I put an empty glass jar on my kitchen table,
like the cuss jar we used to have at work.
Every time someone swore,
she put a quarter into the jar, and
on Friday, we used the money for donuts.
Instead of paying when I cuss, though,
I pay when I refuse to speak out,
when I swallow the words
forming inside me
in reaction to what someone said or did
or events in the day’s news.
Words that question,
challenge,
contradict.
Words that would tell my side of the story.
Instead of quarters,
I put a pebble in the jar
each time I keep silent,
afraid to voice my thoughts,
fearful of being told to keep my opinions to myself,
to just shut up.
Soon the jar fills with rocks, and
my throat fills with unspoken words,
choking me.
When there is room for no more stones,
I shatter the jar and let the pebbles roll out,
spilling out onto the world my unspoken pain.
I love the usage of the extended metaphor which makes it deep,meaningful and symbolic!
Thank you.
This reflection is well written. I like this idea both metaphorically and the actual visual aspect of seeing how much I myself can use if for representation of how I don’t always say what I think. Thanks for expressing and giving good for thought.
Thank you.
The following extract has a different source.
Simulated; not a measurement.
{"formula": "Na6CdGe2", "space_group": "C2/m", "property": "relaxed structure and formation energy", "method": {"name": "r²SCAN", "program": "dft", "known_error": "On alloys and other crystals with few anions or none in our tests, it missed measured formation enthalpies by 0.05 eV per atom and volumes by 1.5% on average. Its competing phases and elements may have used any of our builds. Put on one zero, their energies agreed within 0.13 meV per atom in nine of ten, but about one magnetic run in fifty ended in another state."}, "notes": ["The hull is built from a list of measured and predicted phases of these elements, in the same method. Most of those were relaxed by a learned potential and then loosely by DFT, which in a few left the potential's cell as it was.", "A label such as Na1 counts that element's sites, in the structure's order.", "The formation energy is relative to bcc Na, hcp Cd and diamond Ge.", "Our list of phases has no other structure of this formula, so none was compared."], "caution": "Some of these results are doubtful; see the notes after them.", "structure": {"cell": {"a": 10.034, "b": 5.194, "c": 9.155, "beta": 100.07}, "sites": [["Na", "4i", 0.179, 0, 0.5811], ["Na", "4i", 0.2906, 0, 0.9197], ["Na", "4i", 0.476, 0, 0.2728], ["Cd", "2a", 0, 0, 0], ["Ge", "4i", 0.1601, 0, 0.2525]], "relaxed_in": "r²SCAN", "before_relaxation": {"source": "a calculated one from the Open Quantum Materials Database", "space_group": "C2/m", "cell": {"a": 9.955, "b": 5.219, "c": 9.174, "beta": 99.49}, "sites": [["Na", "4i", 0.1765, 0, 0.5853], ["Na", "4i", 0.2959, 0, 0.9219], ["Na", "4i", 0.4727, 0, 0.2778], ["Cd", "2a", 0, 0, 0], ["Ge", "4i", 0.157, 0, 0.2572]]}}, "values": {"formation_energy_eV_per_atom": -0.148, "energy_above_hull_meV_per_atom": 0, "cohesive_energy_eV_per_atom": 1.85, "band_gap_eV": 0.0, "states_at_fermi_level_per_eV_per_atom": 0.03, "unenhanced_sommerfeld_coefficient_mJ_per_K2_per_mol_of_atoms": 0.07, "density_g_per_cm3": 2.8, "volume_Å3_per_atom": 26.1, "magnetic_order": "none", "dimensions_of_bonding": 3, "is_polar": false, "nearest_neighbours_Å": {"Cd–Ge": 2.57, "Na–Ge": 2.98, "Na–Na": 3.11}, "neighbours": {"Na1": "3 Ge (1 at 2.98 and 2 at 3.29 Å) and 7 Na at 3.11 to 3.64 Å", "Na2": "5 Na at 3.11 to 3.44 Å, 3 Ge (2 at 3.12 and 1 at 3.52 Å) and 3 Cd (1 at 3.13 and 2 at 3.34 Å)", "Na3": "3 Ge (1 at 3.14 and 2 at 3.21 Å), 5 Na at 3.17 to 3.49 Å and 2 Cd at 3.64 Å", "Cd": "2 Ge at 2.57 Å (180° apart) and 10 Na (2 at 3.13, 4 at 3.34 and 4 at 3.64 Å)", "Ge": "1 Cd at 2.57 Å and 9 Na at 2.98 to 3.52 Å [1 more Na at 3.96 Å]"}, "lowest_mixture_of_other_formulas": [{"formula": "Na2CdGe", "space_group": "P6_3/mmc", "share_of_atoms": 0.444, "formation_energy_eV_per_atom": -0.209, "structure_is_by_analogy": true}, {"formula": "Na11Ge6", "space_group": "Cmcm", "share_of_atoms": 0.315, "formation_energy_eV_per_atom": -0.151, "structure_is_by_analogy": true}, {"formula": "Na", "share_of_atoms": 0.241}], "energy_above_that_mixture_meV_per_atom": -7}, "notes_on_the_results": {"notes": ["DFT reaches this structure both by itself and after a learned potential has taken the relaxation's first steps. No distortion of lower symmetry was looked for, except any that an order of spins or orbitals brings, so the crystal may be unstable against one.", "The states at the Fermi level are averaged over about 0.1 eV. Its bands overlap so little that this average may be what gives it most of them, so they and the Sommerfeld coefficient are only rough.", "The relaxed crystal is itself among the listed phases, one from OQMD.", "No moments survive from a start with parallel spins.", "It has no gap, as the valence and conduction bands overlap, by at least 0.16 eV.", "Its bands, in r²SCAN, touch or overlap only slightly, and that functional can close a real gap."]}, "run_times": {"relaxation_and_ground_state": ["The learned potential PET-MAD, first guess at the structure, which DFT may not use (9 atoms): 14 s on 4 vCPUs (Intel Xeon).", "r²SCAN single point, 3 runs (9 atoms): from 9 s (147 k-points, light settings) to 15 s (50 k-points, spin-polarised) on 4 vCPUs (AMD EPYC), summing to 39 s.", "r²SCAN single point, 2 runs (9 atoms): 8 s (384 k-points) and 9 s (147 k-points, spin-polarised, light settings) on 16 vCPUs (AMD EPYC).", "r²SCAN relaxation, 2 runs (9 atoms): 6 s (75 k-points, 4 steps) and 11 s (180 k-points, 6 steps) on 16 vCPUs (AMD EPYC).", "r²SCAN single point with band energies, 2 runs (9 atoms, 200 k-points): 8 s (bands at 40 k-points) and 14 s (bands at 311 k-points) on 16 vCPUs (AMD EPYC).", "r²SCAN single point with band energies (9 atoms, 200 k-points, bands at 10 k-points): 10 s on 4 vCPUs (AMD EPYC).", "Together these used 19 vCPU-minutes."]}}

What made me smile as I was writing was remembering the cuss jar–and donuts!
Great poem Madeline!
: )
Thanks, Christina.
You’ve a wonderful way with words that really cuts to the chase, beautifully expressing truth and fragility. Really enjoying your writing, thank you!
Thank you so much.
Beautiful and so well written! The imagery and metaphor really works here
Thank you and thank you for following.
Nice posts!!
Thank you for reading and commenting.